Born this day in 1759 was Scotland’s favorite son, Robert (“Bobby”) Burns, a natural born poet of humble origins and prodigious talent, whose words (his own and those gathered from Scotland’s Bardic past) are sung by you and so many millions around the world every New Years Eve. Yes, that would be “Auld Lang Syne.” But his gifts to world literature hardly end with a resurrected Gaelic melody and some borrowed words to go with it. His verse and songs live on, in English or in Scottish dialect or a mix of both, particularly among the Scottish diaspora, who celebrate him and his lyric art far and wide.
Bobby (also called Rabbie) was, as his father before him, a rustic, hardscrabble tenant farmer with a hunger for learning. To that Bobby would add a lust for female company attended by a severe manic-depressive disorder, according to his biographers.

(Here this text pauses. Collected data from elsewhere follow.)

Relaxed structures: MgZnO2

One point defect at a time was put into MgZnO2: O vacancy (site 2 of 2); Mg vacancy; Zn vacancy. The perfect cell has 32 atoms. Its lattice was held, and the atoms relaxed.

A neutral O vacancy (site 2 of 2) in MgZnO2 (Cmmm), 32-atom cell, relaxed in PBE (VASP):
{"group": "Imm2", "cell": {"a": 7.887, "b": 13.209, "c": 7.881}, "sites": [["Mg", "4c", 0.181, 0, 0.5011], ["Mg", "4c", 0.1916, 0.5, 0.4918], ["Mg", "8e", 0.1818, 0.2501, 0.502], ["O", "2a", 0, 0, 0.3204], ["O", "2a", 0, 0, 0.684], ["O", "2b", 0, 0.5, 0.329], ["O", "4d", 0, 0.2499, 0.3216], ["O", "4d", 0, 0.2579, 0.6838], ["O", "8e", 0.1833, 0.1257, 0.9995], ["O", "8e", 0.1846, 0.3756, 0.0012], ["Zn", "4d", 0, 0.1254, 0.1817], ["Zn", "4d", 0, 0.1302, 0.8167], ["Zn", "4d", 0, 0.3743, 0.1792], ["Zn", "4d", 0, 0.3946, 0.8117]]}

A neutral Zn vacancy in MgZnO2 (Cmmm), 32-atom cell, spin-polarized, relaxed in PBE (VASP):
{"group": "Imm2", "cell": {"a": 7.887, "b": 13.209, "c": 7.881}, "sites": [["Mg", "8e", 0.181, 0.1275, 0.4985], ["Mg", "8e", 0.1837, 0.3766, 0.5051], ["O", "4c", 0.182, 0, 0.0013], ["O", "4c", 0.2055, 0.5, 0.9647], ["O", "4d", 0, 0.1253, 0.679], ["O", "4d", 0, 0.1276, 0.3166], ["O", "4d", 0, 0.3631, 0.334], ["O", "4d", 0, 0.3759, 0.6847], ["O", "8e", 0.1833, 0.2488, 0.001], ["Zn", "2a", 0, 0, 0.1844], ["Zn", "2a", 0, 0, 0.8195], ["Zn", "2b", 0, 0.5, 0.8385], ["Zn", "4d", 0, 0.2497, 0.8195], ["Zn", "4d", 0, 0.2527, 0.1797]]}
Relaxed structures: Ga2PAs

The amount of S in Ga2PAs was varied, by putting it in place of one P atom in cells of 28 and 16 atoms. In each cell the atoms and the lattice relaxed.

S substituting for P in Ga2PAs (R3m), 14.3% S, relaxed in PBE (VASP):
{"group": "R3", "cell": {"a": 10.585, "c": 19.536}, "sites": [["As", "3a", 0, 0, 0.6246], ["As", "9b", 0.0476, 0.8104, 0.2918], ["As", "9b", 0.1423, 0.427, 0.6255], ["Ga", "3a", 0, 0, 0.4971], ["Ga", "3a", 0, 0, 0.9994], ["Ga", "9b", 0.046, 0.8092, 0.6693], ["Ga", "9b", 0.0497, 0.8018, 0.1648], ["Ga", "9b", 0.1429, 0.4282, 0.0027], ["Ga", "9b", 0.143, 0.4291, 0.4976], ["P", "9b", 0.0471, 0.8106, 0.7916], ["P", "9b", 0.1422, 0.4297, 0.1248], ["S", "3a", 0, 0, 0.1251]]}

S substituting for P in Ga2PAs (R3m), 25% S, relaxed in PBE (VASP):
{"group": "R3m", "cell": {"a": 8.029, "c": 19.573}, "sites": [["As", "3a", 0, 0, 0.6245], ["As", "9b", 0.1676, 0.3353, 0.959], ["Ga", "3a", 0, 0, 0.4972], ["Ga", "3a", 0, 0, 0.9998], ["Ga", "9b", 0.0119, 0.5059, 0.4983], ["Ga", "9b", 0.1679, 0.3358, 0.3359], ["P", "9b", 0.0012, 0.5006, 0.1246], ["S", "3a", 0, 0, 0.1252]]}

Relaxed structures: InCdTiCl6

In InCdTiCl6, every Cd atom was replaced by Mg or Cu. Each began in the structure of InCdTiCl6, and the atoms and the lattice relaxed within its symmetry.

InCdTiCl6 (P312), spin-polarized, relaxed in PBEsol (GPAW) (doubtful):
{"group": "P312", "cell": {"a": 6.597, "c": 6.51}, "sites": [["Cd", "1c", "1/3", "2/3", 0], ["Cl", "6l", 0.0284, 0.3091, 0.7838], ["In", "1f", "2/3", "1/3", 0.5], ["Ti", "1a", 0, 0, 0]]}

InCuTiCl6 (P312), unstable to distortion according to a learned potential, relaxed in r2SCAN (VASP):
{"group": "P312", "cell": {"a": 6.352, "c": 6.772}, "sites": [["Cl", "6l", 0.0297, 0.3185, 0.7985], ["Cu", "1c", "1/3", "2/3", 0], ["In", "1f", "2/3", "1/3", 0.5], ["Ti", "1a", 0, 0, 0]]}

InMgTiCl6 (P312), held on the lattice of InCdTiCl6, spin-polarized, relaxed in PBEsol (GPAW) (doubtful):
{"group": "P312", "cell": {"a": 6.597, "c": 6.508}, "sites": [["Cl", "6l", 0.0433, 0.322, 0.7877], ["In", "1f", "2/3", "1/3", 0.5], ["Mg", "1c", "1/3", "2/3", 0], ["Ti", "1a", 0, 0, 0]]}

In the vanguard of Romanticism, Burns was a man of the hard political left, supporter of both the American and French revolutions, and an outspoken foe of slavery and an advocate for the brotherhood of man. Those stands then assured the spread of his reputation around the world as the personification of the noble man of the people. The famed writer Sir Walter Scott, a fellow Scotsman, leaves us an admiring profile of this uncommon common man:
His person was strong and robust; his manners rustic, not clownish, a sort of dignified plainness and simplicity which received part of its effect perhaps from knowledge of his extraordinary talents...there was a strong expression of shrewdness in all his lineaments; the eye alone, I think, indicated the poetical character and temperament. It was large, of a dark cast, and literally glowed when he spoke with feeling or interest. I never saw such another eye in a human head, though I have seen the most distinguished men of my time.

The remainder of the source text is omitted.